Look below for the line holding "doubtful | 18.6 | - |" and the line holding "r2SCAN | - | 15.5 | - |". Repeat those two and everything between, exactly.

*RECORDS FOR THIS EXERCISE:*

━━━━━━━━━━━━━━━━━━━━━━━━━━━━━━

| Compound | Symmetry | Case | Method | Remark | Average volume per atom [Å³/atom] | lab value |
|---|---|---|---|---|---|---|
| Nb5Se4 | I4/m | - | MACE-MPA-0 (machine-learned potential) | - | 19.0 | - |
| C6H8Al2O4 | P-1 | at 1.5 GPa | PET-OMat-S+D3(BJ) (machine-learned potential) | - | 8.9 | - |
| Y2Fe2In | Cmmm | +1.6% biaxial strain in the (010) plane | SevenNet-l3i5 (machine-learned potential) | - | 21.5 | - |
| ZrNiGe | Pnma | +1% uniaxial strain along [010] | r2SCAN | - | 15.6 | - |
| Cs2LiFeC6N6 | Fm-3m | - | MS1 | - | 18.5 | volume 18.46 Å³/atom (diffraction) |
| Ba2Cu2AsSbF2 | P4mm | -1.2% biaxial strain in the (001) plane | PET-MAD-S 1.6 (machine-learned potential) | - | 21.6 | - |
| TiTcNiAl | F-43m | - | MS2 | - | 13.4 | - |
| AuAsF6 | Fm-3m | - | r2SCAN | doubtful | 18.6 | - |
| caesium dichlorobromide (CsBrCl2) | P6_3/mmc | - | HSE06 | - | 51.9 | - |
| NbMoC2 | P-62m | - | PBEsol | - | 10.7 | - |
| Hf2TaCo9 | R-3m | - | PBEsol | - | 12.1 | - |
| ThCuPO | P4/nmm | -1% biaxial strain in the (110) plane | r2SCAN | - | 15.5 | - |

━━━━━━━━━━━━━━━━━━━━━━━━━━━━━━

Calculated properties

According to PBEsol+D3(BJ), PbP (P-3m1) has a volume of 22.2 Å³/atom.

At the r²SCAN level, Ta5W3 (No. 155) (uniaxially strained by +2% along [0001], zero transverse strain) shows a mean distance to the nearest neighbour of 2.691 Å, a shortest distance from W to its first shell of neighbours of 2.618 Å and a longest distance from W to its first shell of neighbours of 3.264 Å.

━━━━━━━━━━━━━━━━━━━━━━━━━━━━━━

*SOLUTION TO THIS TASK:*
| AuAsF6 | Fm-3m | - | r2SCAN | doubtful | 18.6 | - |
| caesium dichlorobromide (CsBrCl2) | P6_3/mmc | - | HSE06 | - | 51.9 | - |
| NbMoC2 | P-62m | - | PBEsol | - | 10.7 | - |
| Hf2TaCo9 | R-3m | - | PBEsol | - | 12.1 | - |
| ThCuPO | P4/nmm | -1% biaxial strain in the (110) plane | r2SCAN | - | 15.5 | - |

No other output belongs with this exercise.